He and the team are preparing for Saturday's 2021 Vanier Cup, Canadian university football's national championship.

"You visualize being here, you mentally prepare, so we're feeling ready to go."

Bob Holtsman for Get My Photo/Huskie Athletics
Bob Holtsman for Get My Photo/Huskie Athletics

The Huskies will square off against the Western Mustangs in Quebec City.

It's been 15 years since the University of Saskatchewan Huskies last played in the Vanier Cup. They lost 13-8 to the Laval Rouge et Or in 2006 at home in frigid conditions.

Machart, a first team all-Canadian back in 2019, has saved his best for the playoffs.

Last Saturday, in a 14-10 win over the Montreal Carabins, Machart rushed for 158 yards and scored a pair of touchdowns, including the winner with five seconds left.

Machart said the Huskies have had a lot of success in third and fourth quarters. He said the offensive line, which averages more than 300 pounds per player, is a big reason why the Huskies have been so successful on the ground.

"There's no quit in those guys," he said.

"That just shows the resilience of those guys. I wouldn't be in the position I am without those guys."

Bob Holtsman for Get My Photo/Huskie Athletics
Bob Holtsman for Get My Photo/Huskie Athletics

Husky linebacker Nick Wiebe, who came to the Huskies this year after playing for the University of Oregon, is savouring this playoff run.

"It's been awesome," said Wiebe, who has been a stalwart on defence. "I don't think I've been around a tighter-knit group than these guys."

The last time these two teams met was in the 2018 Mitchell Bowl, with the Mustangs downing the Huskies 47-24.

They have competed in two previous Vanier Cups — in 1989 with Western winning 35-10 and again in 1994 where Western prevailed 50-40 in overtime.

Wiebe said clogging up the Mustangs' running game is the first priority.

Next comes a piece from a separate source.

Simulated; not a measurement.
{"formula": "Lu2Mn2O7", "space_group": "Fd-3m", "property": "infrared spectrum", "method": {"name": "r²SCAN+U (U = 1.7 eV on Mn), from the harmonic vibrations at Γ and the Born charges, with those charges from Berry phases, and with the electronic permittivity in HSE06", "program": "dft", "known_error": "In our tests of r²SCAN on 200 measured infrared and Raman lines of 41 crystals, half of the frequencies were within 1.6% and nine in ten within 7%, soft ones worst, but no intensity was compared with a measurement; none of those tests was on a magnet."}, "notes": ["In our tests HSE06's electronic permittivity was 5% below the measured one in MnO, and 7 to 25% below PBEsol+U's in four oxides.", "By symmetry, the optical modes are A1g + Eg + 4T2g, seen in Raman spectra alone; 7T1u, seen in infrared spectra alone; and 3A2u + 3Eu + 2T1g + 4T2u, seen in neither.", "Only a few kinds of bond are examined in naming a mode's motion, so it may also stretch others.", "The lines are at their harmonic, transverse frequencies. Stability away from Γ wasn't calculated. Intensities are areas, averaged over directions and for a mole of the formula as it's written. A relative one has the largest as 100, and is null where symmetry forbids the line. Only the main shares of the kinetic energy are given.", "The remaining notes are on the crystal's structure and ground state.", "In our tests on oxides, the gap in r²SCAN with a U missed measured ones by 0.5 eV on average, and was about as often too wide as too narrow.", "r²SCAN+U can choose the wrong magnetic order, or give one to a crystal that really has none."], "values": {"infrared_active_lines": 7, "strongest_line_cm-1": 447, "its_intensity_km_per_mol": 6396, "total_intensity_km_per_mol": 12135, "highest_polar_longitudinal_frequency_cm-1": 719, "lines": [{"frequency_cm-1": 48, "symmetry": "T2u", "relative_intensity": null, "raman_active": false, "kinetic_energy": "Lu 100%"}, {"frequency_cm-1": 94, "symmetry": "Eu", "relative_intensity": null, "raman_active": false, "kinetic_energy": "Lu 95%"}, {"frequency_cm-1": 122, "symmetry": "T1u", "relative_intensity": 10, "raman_active": false, "kinetic_energy": "Lu 56%, Mn 26%, O 17%"}, {"frequency_cm-1": 145, "symmetry": "T1u", "relative_intensity": 0, "raman_active": false, "kinetic_energy": "Lu 73%, Mn 16%"}, {"frequency_cm-1": 241, "symmetry": "T2u", "relative_intensity": null, "raman_active": false, "kinetic_energy": "Mn 82%, O 18%"}, {"frequency_cm-1": 255, "symmetry": "A2u", "relative_intensity": null, "raman_active": false, "kinetic_energy": "Lu 93%"}, {"frequency_cm-1": 272, "symmetry": "Eu", "relative_intensity": null, "raman_active": false, "kinetic_energy": "O 55%, Mn 41%"}, {"frequency_cm-1": 280, "symmetry": "T1g", "relative_intensity": null, "raman_active": false, "kinetic_energy": "O 100%"}, {"frequency_cm-1": 296, "symmetry": "T1u", "relative_intensity": 8, "raman_active": false, "kinetic_energy": "O 60%, Mn 39%"}, {"frequency_cm-1": 342, "symmetry": "T2g", "relative_intensity": null, "raman_active": true, "kinetic_energy": "O 100%"}, {"frequency_cm-1": 354, "symmetry": "T2u", "relative_intensity": null, "raman_active": false, "kinetic_energy": "O 85%"}, {"frequency_cm-1": 359, "symmetry": "T1u", "relative_intensity": 1, "raman_active": false, "kinetic_energy": "O 63%, Mn 36%"}, {"frequency_cm-1": 372, "symmetry": "A2u", "relative_intensity": null, "raman_active": false, "kinetic_energy": "Mn 67%, O 28%", "motion": "stretches Mn–O"}, {"frequency_cm-1": 390, "symmetry": "Eg", "relative_intensity": null, "raman_active": true, "kinetic_energy": "O 100%"}, {"frequency_cm-1": 447, "symmetry": "T1u", "relative_intensity": 100, "raman_active": false, "kinetic_energy": "O 64%, Mn 31%"}, {"frequency_cm-1": 466, "symmetry": "T2g", "relative_intensity": null, "raman_active": true, "kinetic_energy": "O 100%"}, {"frequency_cm-1": 496, "symmetry": "A2u", "relative_intensity": null, "raman_active": false, "kinetic_energy": "O 69%, Mn 31%"}, {"frequency_cm-1": 500, "symmetry": "T1u", "relative_intensity": 34, "raman_active": false, "kinetic_energy": "O 82%, Mn 17%", "motion": "stretches Mn–O"}, {"frequency_cm-1": 518, "symmetry": "A1g", "relative_intensity": null, "raman_active": true, "kinetic_energy": "O 100%"}, {"frequency_cm-1": 526, "symmetry": "Eu", "relative_intensity": null, "raman_active": false, "kinetic_energy": "Mn 55%, O 44%", "motion": "stretches Mn–O"}, {"frequency_cm-1": 572, "symmetry": "T1u", "relative_intensity": 36, "raman_active": false, "kinetic_energy": "O 84%, Mn 16%", "motion": "stretches Mn–O"}, {"frequency_cm-1": 597, "symmetry": "T1g", "relative_intensity": null, "raman_active": false, "kinetic_energy": "O 100%", "motion": "stretches Mn–O"}, {"frequency_cm-1": 606, "symmetry": "T2g", "relative_intensity": null, "raman_active": true, "kinetic_energy": "O 100%"}, {"frequency_cm-1": 634, "symmetry": "T2u", "relative_intensity": null, "raman_active": false, "kinetic_energy": "O 97%", "motion": "stretches Mn–O"}, {"frequency_cm-1": 728, "symmetry": "T2g", "relative_intensity": null, "raman_active": true, "kinetic_energy": "O 100%", "motion": "stretches Mn–O"}]}, "structure": {"origin_choice": 2, "cell": {"a": 9.811}, "sites": [["Lu", "16c", 0, 0, 0], ["Mn", "16d", 0.5, 0.5, 0.5], ["O", "8a", 0.125, 0.125, 0.125], ["O", "48f", 0.4195, 0.125, 0.125]], "relaxed_in": "r²SCAN+U (U = 1.7 eV on Mn)", "starting_structure": "a calculated one from the Materials Project"}, "ground_state": {"method": "r²SCAN+U", "program": "dft", "energy_above_hull_meV_per_atom": 0, "magnetic_order": "ferromagnetic"}, "notes_on_the_results": {"notes": ["The Born charges, as means over directions and each element's atoms, are 3.87 for Lu, 4.71 for Mn and −2.45 for O. A line's dipole needn't follow from the mean Born charges, since their principal values run from −4.09 to −1.46 for O. A flat surface's strongest phonon polariton, at which the permittivity is −1, lies at 693 cm⁻¹, and most of its motion is that of lines of higher frequency than the one at 447 cm⁻¹."]}, "run_times": {"this_property": ["r²SCAN+U finite-difference Γ-point phonons with their ground state (22 atoms, 4×4×4 k-mesh, spin-polarised): 74 s on 16 vCPUs (AMD EPYC).", "r²SCAN+U single point with Berry-phase polarisation (22 atoms, 5×5×5 k-mesh, spin-polarised): 20 s on 4 vCPUs (Intel Xeon).", "r²SCAN+U single point with Berry-phase polarisation, 6 runs (22 atoms, 5×5×5 k-mesh, spin-polarised): 13 to 84 s each on 16 vCPUs, summing to 2.8 min.", "HSE06 single point (22 atoms, 3×3×3 k-mesh, spin-polarised): 42 s on 16 vCPUs (Intel Xeon).", "HSE06 DFPT permittivity and Born charges with their ground state (22 atoms, 3×3×3 k-mesh, further k-points of its own for the field's response, spin-polarised): 5.4 min on 32 vCPUs (Intel Xeon).", "Together these used 4.2 vCPU-hours."]}}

"[They're] a hard-nosed downhill football team that is going to try to hit you in the mouth every play and I think we look forward to playing that kind of game," Wiebe said.

"We take pride in being a pretty gritty group on defence. So I think we're looking forward to the challenge."

Josh Schaefer/Huskie Athletics/GetMyPhoto.ca
Josh Schaefer/Huskie Athletics/GetMyPhoto.ca

Machart said scoring early is key to keeping the Mustangs on their heels.

"Making them have to take those long drives and trying to play catch up plays to our favour," he said.

"They're a big physical team, so you've got to keep your head on a swivel. Guys like that they love to hit. But you know, that's OK, we do too."

Wiebe said he felt this was a team could make a deep playoff run as soon as he joined the club.

"I saw the work ethic that these guys have and the work that they put in these past few years," Wiebe said. "When you have a team with the stature of ours and the history of ours and the talent that we have on our team, I think the expectation is always, you know, national championships."

Machart said he is looking forward to the challenge on Saturday.

"We've been working toward this for a long time," he said.

"The time has finally come and we get to put it all down."